US Vice President Joe Biden, on a visit to Germany, said the attack had been "characterised by our embassy as a terrorist attack".

Turkey's Interior Minister Muammer Guler told reporters that the bomber blew himself up at a staff entrance to the compound.

"We lost one of the three guards at the entrance, while the two others survived with injuries," he said, adding that a female journalist was also seriously wounded.

He said the bomber was believed to be a member of an illegal "left wing terrorist organisation", without elaborating.

The attack came two weeks after a major nation-wide crackdown on the Revolutionary People's Liberation Front (DHKP-C), a Marxist group blamed for several acts of terror in Turkey since the late 1970s, including suicide attacks, but Guler did not confirm it was responsible.

There was no immediate claim of responsibility for what is the latest of many bloody attacks in Turkey which in the past have been blamed on Kurdish militants, leftist extremists or al Qaeda linked groups.
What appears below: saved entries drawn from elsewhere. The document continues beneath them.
Within ML-r2SCAN+rVV10 with HSE06 band edges, Sc(0001) on YF3(010) (β-YF3 structure) is found to have an n-type barrier height of 2.69 eV. CuZn(110) on BaO-ended BaTiO3(001) (cubic perovskite structure) was studied in ML-r2SCAN+rVV10 with HSE06 band edges, where its n-type barrier height equals 1.48 eV. Within ML-r2SCAN+rVV10 with HSE06 band edges, a Sr (001) coating on InTaO4 (−111) is found to have an n-type barrier height of 1.11 eV. a V (110) coating on YPO4 (100) was studied in ML-r2SCAN+rVV10 with HSE06 band edges, where its n-type barrier height equals 3.11 eV. a Sr (111) coating on LiF (001) was studied in ML-r2SCAN+rVV10 with HSE06 band edges, where its n-type barrier height equals 4.25 eV. a W (110) coating on NaTaO3 (120) was studied in ML-r2SCAN+rVV10 with HSE06 band edges, where its n-type barrier height equals 0.12 eV. Within ML-r2SCAN+rVV10 with HSE06 band edges, an Au (111) coating on MgSiN2 (010) is found to have an n-type barrier height of 3.34 eV. Pd(111) on SrO(001) (rock salt structure) was studied in ML-r2SCAN+rVV10 with HSE06 band edges, where its n-type barrier height equals 2.85 eV. Within ML-r2SCAN+rVV10 with HSE06 band edges, Be(0001) on AlF3(11−20) (rhombohedral trifluoride structure) is found to have an n-type barrier height of 2.55 eV. a Sb (0001) coating on anatase-type TiO2 (101) was studied in ML-r2SCAN+rVV10 with HSE06 band edges, where its n-type barrier height equals 0.30 eV. a Nb (110) coating on LiGaO2 (010) was studied in ML-r2SCAN+rVV10 with HSE06 band edges, where its n-type barrier height equals 0.90 eV. Within ML-r2SCAN+rVV10 with HSE06 band edges, a Ru (0001) coating on SrO (001) is found to have an n-type barrier height of 2.47 eV. a Co (0001) coating on LiAlO2 (100) was studied in ML-r2SCAN+rVV10 with HSE06 band edges, where its n-type barrier height equals 2.54 eV. Within ML-r2SCAN+rVV10 with HSE06 band edges, an Au (111) coating on Zr-terminated CaZrO3 (010) is found to have an n-type barrier height of 2.96 eV. a Fe (110) coating on Li2O (111) was studied in ML-r2SCAN+rVV10 with HSE06 band edges, where its n-type barrier height equals 4.55 eV. a Cd (0001) coating on B2O3 (01−11) was studied in ML-r2SCAN+rVV10 with HSE06 band edges, where its n-type barrier height equals 2.60 eV. Within ML-r2SCAN+rVV10 with HSE06 band edges, a Cd (0001) coating on LiF (110) is found to have an n-type barrier height of 5.78 eV. a Pd (001) coating on Al2SiO5 (001) was studied in ML-r2SCAN+rVV10 with HSE06 band edges, where its n-type barrier height equals 4.09 eV. Tl(0001) on Sn-ended CaSnO3(010) (orthorhombic perovskite structure) was studied in ML-r2SCAN+rVV10 with HSE06 band edges, where its n-type barrier height equals 1.14 eV. Within ML-r2SCAN+rVV10 with HSE06 band edges, a Rh (111) coating on BiOCl (001) is found to have an n-type barrier height of 0.05 eV. a CuZn (110) coating on quartz-type SiO2 (0001) was studied in ML-r2SCAN+rVV10 with HSE06 band edges, where its n-type barrier height equals 2.69 eV. a Mg (0001) coating on LaScO3 (001) was studied in ML-r2SCAN+rVV10 with HSE06 band edges, where its n-type barrier height equals 1.46 eV. a Na (110) coating on anatase-type TiO2 (101) was studied in ML-r2SCAN+rVV10 with HSE06 band edges, where its n-type barrier height equals -0.08 eV. an Au (111) coating on rutile-type GeO2 (110) was studied in ML-r2SCAN+rVV10 with HSE06 band edges, where its n-type barrier height equals 0.44 eV. an Ir (001) coating on BaO-terminated BaSnO3 (001) was studied in ML-r2SCAN+rVV10 with HSE06 band edges, where its n-type barrier height equals -0.04 eV. Within ML-r2SCAN+rVV10 with HSE06 band edges, a Mo (110) coating on Li2O (111) is found to have an n-type barrier height of 4.78 eV. Within ML-r2SCAN+rVV10 with HSE06 band edges, a Ga (010) coating on InTaO4 (010) is found to have an n-type barrier height of 1.50 eV. Within ML-r2SCAN+rVV10 with HSE06 band edges, a Ru (0001) coating on YTaO4 (−111) is found to have an n-type barrier height of 1.98 eV. Within ML-r2SCAN+rVV10 with HSE06 band edges, a La (001) coating on quartz-type GeO2 (0001) is found to have an n-type barrier height of 0.49 eV. an AgMg (110) coating on Li2CO3 (001) was studied in ML-r2SCAN+rVV10 with HSE06 band edges, where its n-type barrier height equals 2.59 eV. Within ML-r2SCAN+rVV10 with HSE06 band edges, a Bi (0001) coating on CeO2 (110) is found to have an n-type barrier height of 1.33 eV. Within ML-r2SCAN+rVV10 with HSE06 band edges, an Y (0001) coating on corundum-type Al2O3 (11−20) is found to have an n-type barrier height of 2.54 eV.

# Machine-learning estimates

When Cs vacancy in CsHgSb [I4/mmm] (in the growth that favours it most) is calculated with ML-r²SCAN with HSE06 band edges (remark: further charges may be stable), the defect formation enthalpy with the Fermi energy at midgap is 0.9 eV.

We ran ML-r²SCAN+rVV10 with HSE06 band edges on interstitial H in Ra2TiS4 [P21/m] (in the growth that favours it most) (remark: further charges may be stable) and found that its defect formation enthalpy with the Fermi energy at midgap is 1.5 eV.

We ran ML-r²SCAN with HSE06 band edges on O on Si's site in Si [P63/mmc] (in the growth that favours it most) (remark: further charges may be stable) and found that its defect formation enthalpy with the Fermi energy at midgap is 3.4 eV.

When an Au interstitial defect (Auᵢ) in CdZn₄Se₅ [I-4m2, no. 119] (defect formation energy minimized over growth conditions) is calculated with ML-r²SCAN with HSE06 band edges (remark: further charges may be stable), the defect formation enthalpy with the Fermi energy at midgap is 1.6 eV.

We ran ML-r²SCAN+rVV10 with HSE06 band edges on interstitial Cu in Se [P3121] (in the growth that favours it most) (remark: further charges may be stable) and found that its defect formation enthalpy with the Fermi energy at midgap is 1.2 eV.

We ran ML-r²SCAN with HSE06 band edges on Cu on Zn's site in CuZn2AlS4 [I-42m] (in the growth that favours it most) (remark: further charges may be stable) and found that its defect formation enthalpy with the Fermi energy at midgap is -0.3 eV.

When O at the As position (O_As) in K₃AlAs₂ [P-1, no. 2] (defect formation energy minimized over growth conditions) is calculated with ML-r²SCAN+rVV10 with HSE06 band edges (remark: further charges may be stable), the defect formation enthalpy with the Fermi energy at midgap is 0.6 eV.

We ran ML-r²SCAN with HSE06 band edges on N at the Se position (N_Se) in zinc(II) selenide (ZnSe) [F-43m, no. 216] (defect formation energy minimized over growth conditions) (remark: further charges may be stable) and found that its defect formation enthalpy with the Fermi energy at midgap is 1.7 eV.

We ran ML-r²SCAN+rVV10 with HSE06 band edges on N at the S position (N_S) in MgCd₃S₄ [P-43m, no. 215] (defect formation energy minimized over growth conditions) (remark: further charges may be stable) and found that its defect formation enthalpy with the Fermi energy at midgap is 2.9 eV.

We ran ML-r²SCAN+rVV10 with HSE06 band edges on Sr at the K position (Sr_K) in KNaTe [Pnma, no. 62] (defect formation energy minimized over growth conditions) (remark: further charges may be stable) and found that its defect formation enthalpy with the Fermi energy at midgap is -0.5 eV.

When the Si vacancy (V_Si) in PbCuCdSiO₄ [I-4, no. 82] (defect formation energy minimized over growth conditions) is calculated with ML-r²SCAN with HSE06 band edges (remark: further charges may be stable), the defect formation enthalpy with the Fermi energy at midgap is 3.8 eV.

We ran ML-r²SCAN with HSE06 band edges on Na at the Sn position (Na_Sn) in distrontium stannate (Sr₂SnO₄) [Cmce, no. 64] (defect formation energy minimized over growth conditions) (remark: further charges may be stable) and found that its defect formation enthalpy with the Fermi energy at midgap is 1.5 eV.

We ran an ML model of the study of a defect (r²SCAN, against HSE06's band edges) on S at the P position (S_P) in Sr₂HgP₂ [I4/mmm, no. 139] (remark: further charges may be stable) and found that its defect formation energy (DFE) with E_F at the center of the band gap, under defect-favoring growth conditions is 1.2 eV.

When interstitial Co in MgIn2Sb2Te [Cmc21] is calculated with an ML model of the study of a defect (r²SCAN+rVV10, against HSE06's band edges) (remark: further charges may be stable), the defect formation energy (DFE) with E_F at the center of the band gap, under defect-favoring growth conditions is 2.1 eV.

We ran ML-r²SCAN with HSE06 band edges on an O-on-F antisite (O_F) in SmMoO₄F [C2/m, no. 12] (defect formation energy minimized over growth conditions) (remark: further charges may be stable) and found that its defect formation enthalpy with the Fermi energy at midgap is 1.7 eV.

We ran ML-r²SCAN with HSE06 band edges on a Ca self-interstitial (Caᵢ) in Ca₃CdO₄ [Imm2, no. 44] (defect formation energy minimized over growth conditions) (remark: further charges may be stable) and found that its defect formation enthalpy with the Fermi energy at midgap is 2.2 eV.

We ran ML-r²SCAN with HSE06 band edges on the Cu vacancy (V_Cu) in CuPa₃O₈ [P2₁/c, no. 14] (defect formation energy minimized over growth conditions) (remark: further charges may be stable) and found that its defect formation enthalpy with the Fermi energy at midgap is -0.3 eV.

When C at the As position (C_As) in Sr₃AlAs₃ [Cmce, no. 64] (defect formation energy minimized over growth conditions) is calculated with ML-r²SCAN+rVV10 with HSE06 band edges (remark: further charges may be stable), the defect formation enthalpy with the Fermi energy at midgap is 1.8 eV.

When the Hf vacancy (V_Hf) in K₁₅Hf₄Sn₂F₃₉ [C2/m, no. 12] (defect formation energy minimized over growth conditions) is calculated with ML-r²SCAN with HSE06 band edges (remark: further charges may be stable), the defect formation enthalpy with the Fermi energy at midgap is 2.4 eV.

We ran ML-r²SCAN with HSE06 band edges on an Al self-interstitial (Alᵢ) in AlIn₂N₃ [C2/m, no. 12] (defect formation energy minimized over growth conditions) (remark: further charges may be stable) and found that its defect formation enthalpy with the Fermi energy at midgap is 2.3 eV.

When interstitial H in LaYTe2S2O12 [P-421m] (in the growth that favours it most) is calculated with ML-r²SCAN with HSE06 band edges (remark: further charges may be stable), the defect formation enthalpy with the Fermi energy at midgap is 0.8 eV.

We ran an ML model of the study of a defect (r²SCAN, against HSE06's band edges) on a Pb interstitial defect (Pbᵢ) in Ba₃BeO₄ [R-3c, no. 167] (remark: further charges may be stable) and found that its defect formation energy (DFE) with E_F at the center of the band gap, under defect-favoring growth conditions is 3.4 eV.

We ran ML-r²SCAN+rVV10 with HSE06 band edges on the Se vacancy (V_Se) in GeAs₄Se₈ [F-43m, no. 216] (defect formation energy minimized over growth conditions) (remark: further charges may be stable) and found that its defect formation enthalpy with the Fermi energy at midgap is 0.8 eV.

We ran ML-r²SCAN with HSE06 band edges on Mg at the Cu position (Mg_Cu) in Cu₂Al₂Se₃S [C2, no. 5] (defect formation energy minimized over growth conditions) (remark: further charges may be stable) and found that its defect formation enthalpy with the Fermi energy at midgap is 0.8 eV.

According to ML-r2SCAN+rVV10 with HSE06 band edges, an As(0001) contact to α-In$_2$Se$_3$ monolayer (octahedral In down) (remark: this method failed a lab check) has an electron injection barrier of -0.32 eV.
At the ML-DFT (r2SCAN) level, Ta$_2$Si(101) (I4/mcm, #140) shows a work function of 4.01 eV.
At the ML-DFT (r2SCAN) level, Ti$_2$CuGa (Fm$\bar{3}$m, #225) shows a bulk elastic modulus of 133 GPa.
At the ML-DFT (r2SCAN) level, Ca$_3$In$_2$P$_4$ (C2/c, #15) shows a Tr(κ$_L$)/3 of the isotopically pure material at 300 K (BTE, r2SCAN functional) of 1.51 W/m·K.
At the ML-HSE06 + spin-orbit coupling level, the junction between Zn$_{0.25}$Mg$_{0.75}$S$_{0.4375}$Te$_{0.5625}$ and Ga$_{0.125}$In$_{0.875}$As, pseudomorphic on InP(001) (remark: this method failed a lab check) shows a valence band offset of Zn$_{0.25}$Mg$_{0.75}$S$_{0.4375}$Te$_{0.5625}$ with respect to In$_{0.875}$Ga$_{0.125}$As of -0.77 eV.
According to ML-r2SCAN+rVV10, the C49 ZrSi$_2$(021)/bcc W(110) interface (remark: this method failed a lab check) has a work of separation of 4.25 J/m^2.
At the ML-hybrid DFT (HSE06) level, TcNi$_2$PdF$_{12}$ (P$\bar{1}$, #2) shows an estimated band gap of 2.67 eV.
According to ML-DFT (r2SCAN), a neutral Sc monovacancy in ScMnRhIn$_2$ (P4/nmm, #129) (scandium chemical potential at its upper limit) has a formation enthalpy of 2.48 eV.
At the ML-r2SCANh level, Zn$_2$I$_3$Br$_3$ (C2, #5) (remark: without LO-TO splitting) shows a highest phonon wavenumber at q = 0 (without LO–TO splitting) of 235 cm^-1.
At the ML-DFT (r2SCAN) level, LiLa$_3$Pd(100) (Pnma, #62) shows a work function of 2.80 eV.
At the ML model of a dielectric-dependent hybrid + spin-orbit coupling level, the junction between AgTaO$_3$ and SrZrO$_3$, pseudomorphic on KTaO$_3$(001) (remark: this method failed a lab check) shows a conduction band offset of SrZrO$_3$ with respect to AgTaO$_3$ of 1.68 eV.
At the ML-RPBE level, Y$_3$Sc$_4$Ga$_7$(51$\bar{2}$) (C2/m, #12) shows a DFT-RPBE NH adsorption energy of -1.46 eV.
At the ML-DFT (r2SCAN) level, Ba$_3$Ti$_2$GaGe$_3$N$_9$(101) (C2, #5) (from the bulk band edges) shows an E$_{vac}$ − E$_{VBM}$ of 3.54 eV.
According to ML-hybrid DFT (HSE06), an O monovacancy in xenotime TbPO$_4$ (remark: further charges may be stable; 4f levels left out) has an E(0/1-) - E$_{VBM}$ of 6.99 eV.
According to ML-DFT (r2SCAN), UO$_3$(20$\bar{1}$) (C2/c, #15) has an E$_{vac}$ − E$_{VBM}$ of 7.77 eV.
At the ML-DFT (r2SCAN) level, a neutral Ca monovacancy in CaVZn (C2/m, #12) (calcium chemical potential at its upper limit) shows a formation enthalpy of 1.90 eV.
According to ML-hybrid DFT (HSE06), C13H18N4O3 (C2/c) has a clamped-ion dielectric permittivity ε(∞) of 2.71.
According to ML-DFT (r2SCAN), V3Sn on α-Ga2O3(0001) has an interface energy E$_{int}$ of -0.44 J/m^2.
According to ML-hybrid DFT (HSE06), Ba2TaLi4 (P2/m) has an estimated band gap of 0.00 eV.
At the ML-r2SCAN+rVV10 level, ScFeAl(021) (Cmcm, #63) shows a work function of 3.43 eV.
At the ML-hybrid DFT (HSE06) level, In$_2$NpCl$_4$F$_2$ (C2/m, #12) shows an estimated band gap of 2.78 eV.
According to ML-HSE06 + spin-orbit coupling, AlSb/In0.6875Ga0.3125As0.75Sb0.25 on In0.125Al0.875Sb(001) (remark: this method failed a lab check) has a conduction band offset of In$_{0.6875}$Ga$_{0.3125}$As$_{0.75}$Sb$_{0.25}$ with respect to AlSb of -1.38 eV.
At the ML-DFT (r2SCAN) level, ScPtZn(001) (Cmcm, #63) shows a work function of 3.97 eV.
At the ML-DFT (r2SCAN) level, Ni5Si2P3 (I4/mmm) shows an estimated band gap of 0.00 eV.
According to ML-hybrid DFT (HSE06), Mn$_3$(SO$_4$)$_2$(OH)$_2$·H$_2$O (C2/c, #15) has an estimated band gap of 5.18 eV.
At the ML-r2SCAN+rVV10 level, AgGdCl4 (Pbcn) shows an effective mass of a hole (m*$_h$) of 3.12 m_e.
According to ML-r2SCAN with HSE06 band edges, the Zr$_2$Ag/AlGaN$_2$(000$\bar{1}$) metal-semiconductor junction (remark: this method failed a lab check) has an electron injection barrier of 1.14 eV.
According to ML-r2SCAN+D3, non-crystalline Ge$_{20}$O$_{29}$Si$_{16}$Te$_{35}$ (remark: a learned potential made the glass) has a formation energy per atom of -0.64 eV atom⁻¹.
According to ML-DFT (r2SCAN), amorphous Bi82Ge11Zr7 oxide (remark: a learned potential made the glass) has a static relative permittivity of 24.5.
At the ML-DFT (r2SCAN) level, a neutral N monovacancy in Y$_3$Co$_{10}$Ge$_4$N$_3$ (Cmm2, #35) (nitrogen chemical potential at its upper limit) shows a formation enthalpy of 1.54 eV.
According to ML-DFT (r2SCAN), one tantalum and one iron atom with their lattice sites swapped in TaFe$_4$Ga (F$\bar{4}$3m, #216) (charge: 0) has a total energy change on exchanging the positions of two nearby atoms of 1.04 eV.
At the ML-DFT (r2SCAN) level, Ba$_3$Sr$_3$Ga$_4$Cl$_4$O$_{10}$ (P1, #1) shows a shear modulus of 30.2 GPa.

Surrogate-model predictions for materials that may not exist (not simulated directly)

Sn/SiGe (Ge fraction 0.21875) heterojunction grown on P0.75Ge0.25(110) / ML-HSE06+SOC (remark: this method failed a lab check) / conduction-band edge of Si0.78125Ge0.21875 above that of Sn 0.22 eV
Ge0.96875Sn0.03125/Si0.25Ge0.75 on Si0.5Ge0.5(001) / ML-HSE06+SOC (remark: this method failed a lab check) / conduction-band edge of Si0.25Ge0.75 above that of Ge0.96875Sn0.03125 -0.05 eV
In0.5625Al0.0625Ga0.375As/InGaP (In fraction 0.375) heterojunction grown on InP(001) / ML-HSE06+SOC (remark: this method failed a lab check) / conduction-band edge of In0.375Ga0.625P above that of In0.5625Al0.0625Ga0.375As 0.48 eV
In0.875Ga0.125As0.4375P0.5625/InAs on GaAs(001) / ML-HSE06+SOC (remark: this method failed a lab check) / conduction-band edge of InAs above that of In0.875Ga0.125As0.4375P0.5625 -0.29 eV
GaAsP (P fraction 0.625)/AlAs heterojunction grown on GaAs(110) / ML-HSE06+SOC (remark: this method failed a lab check) / conduction-band edge of AlAs above that of GaAs0.375P0.625 -0.10 eV
GaAsSb (Sb fraction 0.875)/AlAsSb (Sb fraction 0.875) heterojunction grown on InAs(001) / ML-HSE06+SOC (remark: this method failed a lab check) / conduction-band edge of AlAs0.125Sb0.875 above that of GaAs0.125Sb0.875 0.53 eV
GaAs/Zn0.5Cd0.5Se0.5625Te0.4375 heterojunction grown on Zn0.375Cd0.25Mg0.375Se(001) / ML-HSE06+SOC (remark: this method failed a lab check) / conduction-band edge of Zn0.5Cd0.5Se0.5625Te0.4375 above that of GaAs 0.23 eV
InAlAs (In fraction 0.5)/InAlSb (In fraction 0.3125) heterojunction grown on In0.75Al0.25As(001) / ML-HSE06+SOC (remark: this method failed a lab check) / conduction-band edge of In0.3125Al0.6875Sb above that of In0.5Al0.5As 0.54 eV
GaAsSb (Sb fraction 0.8125)/In0.6875Al0.1875Ga0.125P heterojunction grown on InP(001) / ML-HSE06+SOC (remark: this method failed a lab check) / conduction-band edge of In0.6875Al0.1875Ga0.125P above that of GaAs0.1875Sb0.8125 -0.13 eV
InGaP (In fraction 0.4375)/ZnMgS (Zn fraction 0.25) heterojunction grown on InP(001) / ML-HSE06+SOC (remark: this method failed a lab check) / conduction-band edge of Zn0.25Mg0.75S above that of In0.4375Ga0.5625P 0.54 eV
InGaAs (In fraction 0.375)/InAlAs (In fraction 0.5625) heterojunction grown on InP(001) / ML-HSE06+SOC (remark: this method failed a lab check) / conduction-band edge of In0.5625Al0.4375As above that of In0.375Ga0.625As 0.42 eV
GaAsP (P fraction 0.125)/In0.6875Al0.3125As0.5Sb0.5 heterojunction grown on GaAs(001) / ML-HSE06+SOC (remark: this method failed a lab check) / conduction-band edge of In0.6875Al0.3125As0.5Sb0.5 above that of GaAs0.875P0.125 -0.16 eV
Si0.0625Ge0.9375/Pb0.875Sn0.125 on Ge0.9Sn0.1(001) / ML-HSE06+SOC (remark: this method failed a lab check) / conduction-band edge of Pb0.875Sn0.125 above that of Si0.0625Ge0.9375 -0.05 eV
InGaAs (In fraction 0.0625)/InGaAs (In fraction 0.1875) heterojunction grown on In0.6875Ga0.3125Sb(001) / ML-HSE06+SOC (remark: this method failed a lab check) / conduction-band edge of In0.1875Ga0.8125As above that of In0.0625Ga0.9375As 0.04 eV
MgSSe (Se fraction 0.625)/In0.875Ga0.125As0.5P0.5 heterojunction grown on GaAs(001) / ML-HSE06+SOC (remark: this method failed a lab check) / conduction-band edge of In0.875Ga0.125As0.5P0.5 above that of MgS0.375Se0.625 -0.84 eV
In0.6875Ga0.3125As0.5P0.5/InAlAs (In fraction 0.5625) heterojunction grown on InP(001) / ML-HSE06+SOC (remark: this method failed a lab check) / conduction-band edge of In0.5625Al0.4375As above that of In0.6875Ga0.3125As0.5P0.5 0.30 eV
InGaAs (In fraction 0.3125)/AlAsSb (Sb fraction 0.75) heterojunction grown on GaSb(001) / ML-HSE06+SOC (remark: this method failed a lab check) / conduction-band edge of AlAs0.25Sb0.75 above that of In0.3125Ga0.6875As 1.15 eV
GaAsSb (Sb fraction 0.4375)/InP heterojunction grown on GaSb(001) / ML-HSE06+SOC (remark: this method failed a lab check) / conduction-band edge of InP above that of GaAs0.5625Sb0.4375 0.08 eV
InGaP (In fraction 0.4375)/InP heterojunction grown on InAs(001) / ML-HSE06+SOC (remark: this method failed a lab check) / conduction-band edge of InP above that of In0.4375Ga0.5625P -0.04 eV
MgSeTe (Te fraction 0.375)/ZnMgTe (Zn fraction 0.375) heterojunction grown on GaSb(110) / ML-HSE06+SOC (remark: this method failed a lab check) / conduction-band edge of Zn0.375Mg0.625Te above that of MgSe0.625Te0.375 0.40 eV
In0.5625Al0.4375P/InAs0.875P0.125 on InP(001) / ML-HSE06+SOC (remark: this method failed a lab check) / conduction-band edge of InAs0.875P0.125 above that of In0.5625Al0.4375P -0.81 eV
In0.9375Al0.0625As/In0.125Ga0.875As0.875Sb0.125 on InP(001) / ML-HSE06+SOC (remark: this method failed a lab check) / conduction-band edge of In0.125Ga0.875As0.875Sb0.125 above that of In0.9375Al0.0625As 0.21 eV
Al0.625Ga0.375As0.125P0.875/AlAs heterojunction grown on InP(001) / ML-HSE06+SOC (remark: this method failed a lab check) / conduction-band edge of AlAs above that of Al0.625Ga0.375As0.125P0.875 0.23 eV
CdTe/ZnMgTe (Zn fraction 0.5) heterojunction grown on CdTe(001) / ML-HSE06+SOC (remark: this method failed a lab check) / conduction-band edge of Zn0.5Mg0.5Te above that of CdTe 0.66 eV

Friday's bombing came on the last day of Hillary Clinton's tenure as US secretary of state and a week after Nato declared that a battery of US-made Patriot missiles went operational on Turkey's border with war-torn Syria. "The attacks target the well-being and peace in our country," Prime Minister Recep Tayyip Erdogan said in televised remarks. "We will stand tall and we will stand together.. we will get over these."

The force of the blast damaged nearby buildings in the Cankaya neighbourhood of the capital where many other state institutions and embassies are also located.

In Ankara, police cordoned off the area around the embassies, while a police helicopter hovered in the air and armed US Marines patrolled the embassy roof.

Television footage showed the wounded journalist with a blood-stained face being carried into an ambulance on a stretcher.

US ambassador Francis Ricciardone vowed to work with Turkey to fight terror, confirming the death of the Turkish security guard and saying: "The compound is secure." "We will continue to fight terrorism together. From today's event it is clear we both suffer from this terrible terror problem," he told reporters.